Wassily Kandinsky (1866 – 1944) was a Russian Painter and theorist. He is credited with painting one of the first recognized purely abstract works. Kindinsky’s creation of abstract work followed a long period of development and maturation of intense thought based on his artistic experiences. He called this devotion to inner beauty, fervor of spirit, and spiritual desire. It was a central aspect of his art.
Kindinsky began painting at age 30, study life-drawing, sketching and anatomy. He settled in Munich, studying first at Anton Azbe’s private school then at the Academy of Fine Arts. After the outbreak of the world war I, he returned to Moscow.

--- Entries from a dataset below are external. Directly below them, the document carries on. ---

Relaxed point defects in Cu4Al4Si7Se18 (C2)

Each is one defect in a periodic cell, named by the atoms that it adds and removes. Nearby atoms may have rearranged, and its site needn't be the most stable one. Unless it was free, the lattice is the bulk crystal's, which may come from another functional.

One interstitial Al atom (Al9Cu8Se36Si14, charge -3), loosely relaxed in r2SCAN+rVV10:
67
Lattice="0 -10.6926 0 -10.9852 0 -0.0092 2.7306 0 -13.271" pbc="T T T"
Se -5.831 -8.191 -13.24
Se 0.116 -2.804 -13.198
Si -3.794 -6.971 -12.196
Si 1.372 -1.367 -11.951
Si -7.07 -9.428 -11.88
Si -1.349 -3.955 -11.883
Se -5.29 -5.552 -10.886
Se -0.002 -10.666 -10.72
Se -8.362 -7.923 -10.689
Se 0.021 -5.413 -10.693
Se -8.226 -2.722 -10.7
Se -2.782 -2.545 -10.732
Se -5.523 -0.054 -10.715
Se -2.602 -8.128 -10.513
Al -6.711 -6.754 -9.403
Cu -4.069 -4.117 -9.428
Cu 1.393 -9.396 -9.25
Cu 1.316 -3.995 -9.271
Al -1.29 -1.378 -9.277
Al -6.939 -1.305 -9.276
Cu -4.192 -9.383 -9.249
Al -1.398 -6.619 -9.19
Se -8.168 -5.381 -7.99
Se -5.446 -2.703 -7.985
Se -2.734 -0.037 -7.876
Se -5.449 -8.015 -7.785
Se 0.054 -8.008 -7.819
Se -2.798 -5.307 -7.776
Se 0.065 -2.648 -7.768
Se -8.299 -0.024 -7.771
Si -6.828 -4.028 -6.707
Si -1.364 -9.36 -6.627
Si -6.882 -9.344 -6.592
Si -1.372 -3.986 -6.567
Se -5.478 -10.691 -5.394
Se -8.286 -8.002 -5.381
Se -2.763 -8.027 -5.402
Se -5.471 -5.338 -5.401
Se 0.051 -5.336 -5.403
Se -8.227 -2.715 -5.446
Se -2.786 -2.653 -5.373
Se -0.002 -10.673 -5.335
Al -1.29 -6.76 -3.965
Al -6.945 -6.587 -3.967
Al -6.83 -1.414 -3.976
Cu -4.023 -9.415 -3.936
Cu -9.714 -9.274 -3.886
Cu -9.513 -4.051 -3.944
Cu -4.206 -3.962 -3.922
Al -1.457 -1.269 -3.909
Se -2.671 -5.295 -2.65
Se -8.236 -10.691 -2.629
Se -5.458 -7.954 -2.635
Se 0.008 -2.682 -2.613
Se 0.311 -7.612 -2.474
Se -8.465 -5.592 -2.451
Se -5.263 -2.378 -2.482
Se -3.098 -0.351 -2.484
Si -1.454 -9.283 -1.706
Si -6.877 -3.949 -1.549
Si -4.022 -6.607 -1.35
Si -9.602 -1.348 -1.336
Al -6.077 -9.27 -0.156
Si -0.131 -10.632 -0.075
Se -2.819 -8.099 -0.091
Se -8.317 -2.775 -0.065
Si -5.426 -5.2 -0.025

One interstitial Al atom (Al9Cu8Se36Si14, charge +2, atomic moments summing to 0.6 μB), relaxed in r2SCAN+rVV10:
67
Lattice="0 -10.6926 0 -10.9852 0 -0.0092 2.7306 0 -13.271" pbc="T T T"
Si -4.174 -6.773 -11.986
Si 1.383 -1.518 -11.998
Si -6.778 -9.421 -11.946
Si -1.394 -3.996 -11.941
Al -0.281 -8.279 -11.099
Se -8.189 -7.921 -10.889
Se -2.845 -2.574 -10.854
Se -5.5 -5.388 -10.75
Se -5.481 -0.2 -10.759
Se -0.104 -5.514 -10.685
Se -8.271 -2.823 -10.701
Se -0.023 -0.172 -10.728
Se -2.803 -8.066 -10.567
Cu 1.362 -9.263 -9.474
Cu -4.093 -4.006 -9.397
Cu -4.282 -9.512 -9.263
Al -6.794 -6.778 -9.275
Cu 1.285 -4.105 -9.283
Al -7.013 -1.327 -9.289
Al -1.426 -1.525 -9.245
Al -1.567 -6.56 -9.073
Se -5.542 -2.691 -7.977
Se -8.388 -10.642 -7.899
Se -0.047 -8.038 -7.901
Se -8.293 -5.468 -7.94
Se -2.809 -0.111 -7.913
Se -5.468 -8.086 -7.8
Se -0.014 -2.77 -7.813
Se -2.961 -5.277 -7.72
Si -1.416 -9.453 -6.674
Si -6.92 -4.06 -6.737
Si -6.939 -9.393 -6.608
Si -1.456 -4.015 -6.525
Se -8.365 -2.717 -5.575
Se -2.86 -8.099 -5.535
Se -5.496 -5.359 -5.503
Se 0.037 -0.071 -5.506
Se -8.327 -8.037 -5.387
Se -0.039 -5.43 -5.411
Se -5.543 -0.096 -5.432
Se -2.846 -2.627 -5.347
Al -1.487 -6.805 -4.073
Al -6.867 -6.661 -4.054
Al -6.995 -1.457 -4.076
Cu -4.113 -9.451 -4.032
Cu -9.729 -9.411 -3.985
Cu -9.572 -4.082 -4.044
Cu -4.289 -3.989 -3.978
Al -1.342 -1.319 -4.008
Se -2.801 -5.334 -2.69
Se -5.544 -8.122 -2.644
Se 0.017 -7.943 -2.574
Se -8.335 -5.492 -2.573
Se -0.046 -2.791 -2.635
Se -8.28 -0.037 -2.63
Se -5.541 -2.58 -2.531
Se -2.828 -0.115 -2.536
Si -1.344 -9.426 -1.491
Si -4.216 -6.667 -1.523
Si -6.979 -4.013 -1.45
Si -9.618 -1.457 -1.446
Se -2.656 -7.913 -0.223
Si -5.539 -5.332 -0.06
Se -8.412 -2.861 -0.076
Si -10.962 -0.047 -0.053
Se -8.003 -8.305 -0.026
Se -2.597 -2.94 -0.035

One interstitial Al atom (Al9Cu8Se36Si14, charge -2, atomic moments summing to 0.4 μB), relaxed in r2SCAN+rVV10:
67
Lattice="0 -10.6926 0 -10.9852 0 -0.0092 2.7306 0 -13.271" pbc="T T T"
Se -5.397 -8.129 -13.164
Se 0.132 -2.814 -13.192
Si -4.039 -6.644 -11.96
Si 1.389 -1.356 -11.953
Si -6.912 -9.399 -11.91
Si -1.358 -3.992 -11.915
Se -8.262 -7.888 -10.788
Se -2.762 -2.549 -10.753
Se 0.013 -10.669 -10.715
Se -2.728 -8.051 -10.682
Se 0.027 -5.428 -10.717
Se -5.478 -5.322 -10.743
Se -8.224 -2.716 -10.695
Se -5.476 -0.082 -10.707
Cu -4.188 -9.338 -9.285
Cu 1.457 -9.336 -9.344
Al -6.772 -6.737 -9.306
Al -1.435 -6.624 -9.265
Cu -4.041 -4.012 -9.345
Cu 1.304 -3.997 -9.284
Al -1.282 -1.386 -9.278
Al -6.944 -1.299 -9.271
Se 0.024 -8.001 -7.912
Se -8.218 -5.361 -7.928
Se -5.467 -2.662 -7.919
Se -2.734 -0.008 -7.908
Se -8.304 -10.673 -7.804
Se -5.436 -8.003 -7.772
Se -2.817 -5.339 -7.791
Se 0.054 -2.671 -7.761
Si -1.352 -9.35 -6.651
Si -6.846 -4.011 -6.662
Si -6.88 -9.346 -6.586
Si -1.381 -4.018 -6.572
Se -5.467 -10.688 -5.396
Se 0.023 -10.663 -5.363
Se -8.295 -8 -5.393
Se -2.738 -8.016 -5.401
Se 0.026 -5.353 -5.37
Se -5.491 -5.329 -5.358
Se -8.241 -2.678 -5.415
Se -2.782 -2.668 -5.375
Cu -4.009 -9.413 -3.954
Al -6.783 -1.431 -3.963
Cu -9.72 -9.252 -3.893
Al -1.308 -6.76 -3.914
Al -6.985 -6.591 -3.942
Cu -9.498 -4.064 -3.944
Cu -4.191 -3.959 -3.894
Al -1.422 -1.276 -3.941
Se -8.225 -10.674 -2.619
Se -5.491 -8.018 -2.632
Se -2.733 -5.345 -2.582
Se 0.028 -2.673 -2.615
Se -5.187 -2.321 -2.466
Se -3.023 -0.307 -2.486
Se 0.283 -7.661 -2.411
Se -8.545 -5.644 -2.444
Si -1.433 -9.306 -1.626
Si -6.902 -3.942 -1.641
Si -4.084 -6.692 -1.307
Si -9.601 -1.359 -1.314
Al -6.146 -10.036 -0.604
Se -2.853 -8.169 -0.059
Se -8.267 -2.746 -0.072
Si -0.068 -10.614 -0.036
Si -5.509 -5.22 -0.048

One interstitial Si atom (Al8Cu8Se36Si15, charge +2), relaxed in r2SCAN+rVV10:
67
Lattice="0 -10.6926 0 -10.9852 0 -0.0092 2.7306 0 -13.271" pbc="T T T"
Si -1.755 -9.774 -12.353
Si -4.173 -6.767 -11.983
Si 1.341 -1.409 -11.969
Si -6.811 -9.378 -11.912
Si -1.374 -3.969 -11.91
Se -8.236 -7.888 -10.878
Se 0.034 -5.441 -10.813
Se -2.808 -2.524 -10.822
Se -5.475 -0.158 -10.754
Se -0.009 -10.631 -10.663
Se -5.451 -5.394 -10.709
Se -8.332 -2.717 -10.666
Se -2.734 -8.109 -10.647
Cu 1.52 -9.254 -9.354
Cu -4.037 -3.985 -9.378
Cu -4.24 -9.447 -9.286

He was unsympathetic to the official theories on art in communist Moscow and returned to Germany in 1921. There, he taught at the Bauhaus school of art and architecture from 1922 until Nazis closed it in 1933. He then moved to France and remained there to the end of his life.

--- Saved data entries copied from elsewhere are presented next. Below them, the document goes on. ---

Relaxed structures: amorphous Si91Al9 oxynitride with 73% N

A learned potential made each cell by melting and quenching, and DFT then relaxed it at 0 K.

A cell of the glass, with its volume free (Al4N44O16Si38), relaxed in r2SCAN+rVV10:
102
Lattice="10.6535 0 0 0 10.6535 0 0 0 10.6535" pbc="T T T"
Si 7.625 10.611 0.034
Si 2.579 1.015 0.06
N 9.758 2.52 0.051
Si 0.6 3.432 0.126
O 5.255 4.171 0.275
Al 6.301 5.591 0.253
Si 9.885 8.594 0.428
N 8.129 8.966 0.446
O 2.957 6.028 0.548
N 1.873 2.505 0.747
N 0.201 4.767 1.035
Si 9.233 5.362 1.026
N 9.354 7.125 1.349
N 7.866 0.915 1.404
N 2.307 0.197 1.502
Si 9.167 2.047 1.605
Si 7.657 7.73 1.615
N 0.288 8.96 1.717
N 6.479 6.497 1.812
Si 1.623 1.623 2.23
Al 2.75 6.582 2.251
N 10.562 1.464 2.426
Si 1.808 9.528 2.362
O 2.87 8.335 2.472
N 9.145 5.08 2.742
Si 10.551 7.605 2.669
Si 0.254 4.964 2.779
N 1.01 6.459 2.928
N 8.178 2.634 3.123
Si 7.612 0.959 3.157
N 7.39 8.183 3.226
Si 6.307 6.753 3.509
N 3.539 5.496 3.6
N 2.486 1.904 3.684
Al 2.876 3.725 3.842
N 0.966 3.906 3.837
N 8.827 10.506 3.837
N 6.182 0.475 3.896
Si 10.413 0.557 3.861
Si 8.242 4.246 3.893
N 1.25 10.217 3.915
N 6.725 5.093 4.234
O 10.029 8.227 4.163
Si 8.446 8.917 4.24
O 4.64 3.06 4.314
N 5.08 7.713 4.389
Si 5.322 9.579 4.715
Si 2.455 0.542 4.763
Si 5.254 1.527 4.904
N 4.104 0.131 4.987
Si 3.938 6.43 4.98
N 10.398 1.599 5.243
Si 0.046 3.307 5.151
Si 5.635 4.153 5.216
N 9.275 4.339 5.304
N 8.309 8.035 5.71
O 2.813 7.073 5.965
Si 9.958 8.224 6.041
O 6.306 9.555 6.016
N 6.171 2.667 6.055
N 4.702 5.278 6.094
N 1.893 0.601 6.396
N 0.166 6.848 6.433
N 0.706 4.027 6.617
Si 10.08 5.233 6.59
Si 0.21 0.714 6.664
Si 7.085 8.37 6.83
N 10.063 9.805 6.876
Si 1.71 7.154 7.14
O 5.937 7.311 7.238
Si 5.325 5.851 7.626
O 1.769 8.706 7.621
Si 6.718 2.995 7.69
N 4.377 0.154 7.815
Si 2.865 0.783 7.811
Si 1.15 3.061 7.941
O 9.214 5.548 7.935
N 0.033 1.711 8.047
O 2.674 2.467 8.012
N 6.544 4.716 8.048
N 7.92 8.659 8.25
N 8.332 3.037 8.324
O 1.778 6.291 8.523
Si 9.29 9.618 8.47
Si 8.133 4.69 8.799
O 4.165 6.025 8.755
N 5.923 2.165 8.938
Si 9.344 1.913 9.114
Si 5.151 0.586 9.181
Si 1.605 9.18 9.181
N 2.049 0.171 9.303
O 0.886 3.921 9.274
N 8.713 0.351 9.364
N 10.53 8.9 9.548
Al 6.72 8.503 9.603
Si 2.932 6.592 9.694
O 6.114 6.992 9.939
O 2.655 8.209 9.971
N 6.119 10.168 10.054
Si 5.057 2.81 10.2
N 4.2 1.438 10.485
N 8.096 5.071 10.469

A cell of the glass, with its volume free (Al3N43O16Si38), relaxed in r2SCAN+rVV10:
100
Lattice="10.3707 0 0 0 10.3707 0 0 0 10.3707" pbc="T T T"
O 7.968 2.389 0.216
Si 3.892 3.559 0.221
O 5.509 1.095 0.271
O 3.548 5.095 0.426
Si 6.579 7.513 0.389
N 1.741 1.309 0.611
Si 6.455 2.44 0.633
N 5.558 8.854 0.746
N 9.265 5.153 0.946
N 8.219 7.852 0.897
Si 8.396 9.523 1.181
Si 1.556 8.394 1.337
N 9.986 10.105 1.325
N 2.815 7.28 1.444
N 6.532 6.222 1.579
Si 8.357 6.368 1.694
N 3.473 2.878 1.932
O 0.249 7.581 1.94
Si 1.904 2.008 2.14
N 6.216 2.471 2.297
O 0.557 2.801 2.251
Al 10.315 4.369 2.259
O 1.462 5.181 2.356
Si 5.68 9.273 2.473
N 1.708 9.52 2.644
N 7.295 9.999 2.566
Si 4.701 1.829 2.778
Si 2.512 6.275 2.848
N 4.492 0.107 2.94
Si 5.656 6.138 3.053
Si 0.066 10.101 3.061
N 4.042 5.511 3.231
N 8.967 6.376 3.374
Si 10.352 7.401 3.552
N 5.356 7.855 3.609
Si 2.912 10.174 3.635
N 9.492 0.997 3.714
Si 3.601 3.93 3.652
N 2.192 1.344 3.761
O 9.352 3.892 3.756
Si 7.812 0.612 3.926
Si 6.402 3.233 3.86
N 6.705 4.947 3.963
N 4.764 2.843 4.233
N 1.556 7.017 4.21
Si 8.368 5.148 4.349
N 9.829 8.849 4.26
N 7.573 2.262 4.608
Si 9.326 2.425 4.649
O 2.3 3.944 4.568
N 3.116 9.288 5.215
Al 1.8 2.437 5.28
Si 4.731 7.973 5.264
N 7.589 10.116 5.401
Si 2.181 7.701 5.674
Si 9.068 9.328 5.841
O 4.991 0.492 5.935
O 8.887 4.969 5.852
N 0.063 2.395 5.966
N 3.667 6.85 5.976
O 10.366 10.16 6.382
Si 3.487 0.236 6.515
N 5.812 8.384 6.458
Si 6.242 10.04 6.511
N 2.855 1.823 6.665
O 7.177 6.286 6.938
Si 10.242 1.179 7.235
N 1.348 7.813 7.236
O 1.991 5.286 7.272
Si 8.306 5.203 7.368
N 8.415 8.727 7.427
Si 3.538 5.928 7.458
N 4.501 4.538 7.648
Si 6.952 7.734 7.586
Si 3.739 2.87 7.732
N 8.696 1.264 7.912
O 5.276 2.3 7.908
O 3.25 9.73 7.872
Si 0.874 6.269 8
N 7.545 3.966 8.208
N 6.308 10.153 8.227
N 9.631 5.751 8.271
Si 8.05 10.179 8.436
Si 5.884 3.756 8.453
Si 2.395 8.498 8.539
N 0.798 0.948 8.726
N 3.418 7.095 8.857
Al 8.698 2.724 9.065
O 6.536 7.337 9.136
N 2.942 2.945 9.278
N 0.042 3.415 9.511
Si 1.366 2.347 9.587
N 1.18 6.077 9.721
Si 10.146 5.079 9.853
N 1.556 8.961 10.042
Si 6.085 10.123 9.954
N 7.796 10.082 10.1
N 5.554 3.629 10.176
Si 0.77 0.104 10.301
Si 2.753 6.378 10.315

A cell of the glass, with its volume free (Al4N44O16Si38), relaxed in r2SCAN+rVV10:
102
Lattice="10.5576 0 0 0 10.5576 0 0 0 10.5576" pbc="T T T"
N 2.843 3.919 0.057
N 3.845 9.14 0.292
N 8.481 9.57 0.331
N 8.713 3.958 0.525
N 6.279 7.616 0.698
N 1.5 10.214 0.722
Si 0.455 0.991 0.797
Si 3.172 5.249 0.906
Si 0.377 6.631 1.053
O 5.704 2.46 1.274
N 2.017 6.317 1.429
N 9.392 1.103 1.615
Al 5.785 4.298 1.592
Si 2.978 9.851 1.56
O 9.933 5.627 1.854
Si 8.357 10.323 1.902
N 1.078 2.047 2.082
Si 8.7 4.616 2.075
N 3.656 0.783 2.25
Si 6.762 6.968 2.197
N 4.196 4.933 2.298
N 7.113 5.297 2.332
O 8.24 7.6 2.329
N 0.376 7.833 2.343
Si 5.329 1.229 2.416
N 6.546 10.509 2.443
Si 10.069 2.092 2.816
Si 1.953 7.352 2.778
N 2.9 8.754 2.912
Si 2.315 1.528 3.135
N 9.06 3.433 3.209
O 5.626 7.705 3.15
Si 9.527 8.045 3.223
O 9.205 9.661 3.154
Si 5.949 9.27 3.597
O 5.452 2.228 3.736
Si 3.624 5.191 3.825
O 2.926 2.797 4.021
N 2.376 6.285 4.149
N 1.863 0.324 4.377
Si 2.97 9.538 4.438
N 10.322 1.816 4.488
O 7.249 8.883 4.469
N 4.685 9.993 4.54
O 9.629 7.204 4.622
Si 4.362 2.763 4.833
Si 9.572 3.295 4.85
N 4.484 4.481 5.127
O 10.46 4.621 5.127
Si 0.398 0.53 5.353
Si 10.031 6.063 5.785
Si 2.184 6.926 5.776
N 2.457 8.632 5.757
Si 7.877 9.434 5.82
N 9.535 9.916 5.819
Si 5.132 0.167 6.031
N 6.872 0.302 6.121
N 8.523 2.925 6.107
N 4.455 1.783 6.242
Si 4.672 5.323 6.649
N 8.622 5.686 6.632
N 3.704 6.692 6.601
N 0.776 6.624 6.712
Si 7.669 1.618 6.821
N 7.298 8.27 6.984
N 0.517 0.838 7.071
Si 7.832 4.145 7.183
N 4.665 9.58 7.223
Si 3.412 8.347 7.273
N 6.306 5.483 7.357
Si 9.939 10.18 7.45
N 6.657 2.757 7.548
Si 7.596 6.685 7.514
Si 5.009 2.63 7.667
N 4.226 4.219 7.939
Si 5.943 8.769 7.982
O 8.595 0.546 8.062
O 1.931 2.98 8.198
Al 0.686 7.516 8.45
O 10.111 8.93 8.398
Si 1.172 1.575 8.473
N 2.322 8.297 8.539
N 8.673 3.97 8.688
N 5.159 7.49 8.777
O 2.349 0.623 8.944
Al 5.255 5.578 9.083
Si 3.208 3.332 9.17
N 4.612 2.136 9.259
N 7.921 6.687 9.314
N 6.734 9.496 9.259
Si 7.852 0.109 9.643
Al 2.426 9.651 9.713
N 10.507 1.74 9.795
Si 9.027 2.743 9.911
Si 7.96 4.975 9.883
N 7.529 1.718 10.032
O 0.177 6.83 10.035
Si 6.034 2.585 10.125
N 6.238 4.379 10.211
Si 7.502 8.215 10.227
Si 4.761 7.815 10.432
O 4.175 6.211 10.511

A cell of the glass, with its volume free (Al3N43O16Si38), relaxed in r2SCAN+rVV10:
100
Lattice="10.2489 0 0 0 10.2489 0 0 0 10.2489" pbc="T T T"
N 8.039 4.311 0.028
N 3.039 8.635 0.044
Si 7.633 0.641 0.356
O 5.854 8.203 0.431
Si 1.829 2.613 0.51
N 1.578 0.888 0.659
Si 8.99 8.346 0.687
O 8.517 1.943 0.802
Si 4.545 2.679 0.772
N 0.43 3.503 0.842
Si 6.659 4.055 1.011
N 0.39 8.569 1.322
N 3.084 3.259 1.548
N 2.292 6.201 1.516
N 6.781 0.121 1.792
N 5.958 2.685 1.829
Si 6.286 8.703 1.904
Si 0.957 10.143 1.924
N 9.88 5.917 1.952
N 7.854 7.862 1.977
Si 0.877 7.115 2.082
Si 0.169 4.371 2.315
N 7.047 5.113 2.272
Si 2.993 4.796 2.362
O 9.836 0.606 2.516
Si 8.283 6.277 2.483
N 4.668 8.559 2.784
Si 6.297 1.373 2.859
O 9.273 3.44 2.989
N 4.412 5.401 3.037
O 4.811 0.911 3.345
N 2.148 10.211 3.251
Si 9.347 1.861 3.418
Si 6.041 5.217 3.644
Si 4.495 7.057 3.642
Si 3.855 9.852 3.586
N 1.63 4.565 3.691
N 1.124 7.559 3.653
N 7.721 1.69 4.149
O 8.578 6.111 4.079
N 6.131 6.882 4.075
N 0.338 1.88 4.562
N 8.867 8.77 4.639
Si 1.702 6.306 4.657
Si 1.489 0.562 4.773
N 3.323 6.97 4.938
Si 7.367 7.853 4.855
N 6.375 4.241 4.965
Si 0.155 8.218 4.953
O 6.555 9.269 5.121
Si 1.424 3.061 5.182
Si 7.688 3.218 5.341
Al 7.992 0.004 5.379
O 4.87 2.359 5.388
N 3.929 9.716 5.374
N 2.505 1.731 5.54
Si 9.037 5.843 5.658
N 0.373 6.584 5.748
N 9.101 4.093 5.794
N 1.016 9.516 5.756
Si 4.023 1.1 5.968
N 7.759 6.811 6.206
Si 3.84 8.114 6.16
Si 5.521 3.52 6.342
N 1.303 3.833 6.708
O 5.168 7.441 6.802
N 6.99 2.788 6.858
N 8.521 0.495 7.027
O 2.698 8.121 7.3
Si 9.926 3.92 7.353
Si 6.667 7.192 7.413
Si 1.427 9.157 7.403
O 4.456 1.316 7.531
N 4.457 4.271 7.481
Al 2.781 3.539 7.739
Si 7.894 1.78 7.886
N 0.064 8.403 8.017
N 9.498 5.414 8.09
O 7.209 8.501 8.097
Al 8.71 9.339 8.225
O 2.042 0.11 8.362
N 9.324 2.715 8.485
N 6.613 5.872 8.528
O 4.89 9.394 8.618
Si 0.007 6.869 8.695
Si 5.198 0.729 8.865
Si 5.088 5.162 8.895
N 6.787 1.259 9.185
Si 8.16 5.641 9.235
O 1.457 6.395 9.244
O 2.29 2.992 9.254
N 4.151 6.534 9.434
Si 4.607 8.196 9.68
Si 2.692 0.061 9.896
N 8.99 7.006 9.862
N 8.647 9.716 10.053
N 4.161 1.142 10.177
Si 9.229 3.114 10.171
N 5.267 4.048 10.195
Si 2.654 6.903 10.199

Music was important to Kandinsky. Music is abstract by nature, it does not try to represent the exterior world, but expresses in a immediate way the inner feelings of the soul. Kandinsky sometimes used musical terms to identify his works. He called his most spontaneous paintings “improvisations” and described more elaborate works as “compositions”.
Kindinsky’s paintings are among the highest priced paintings sold at public auctions. In 2016, a 1935 abstract painting Gigide et courbe (Rigid and Bent) was sold for $23.3 million.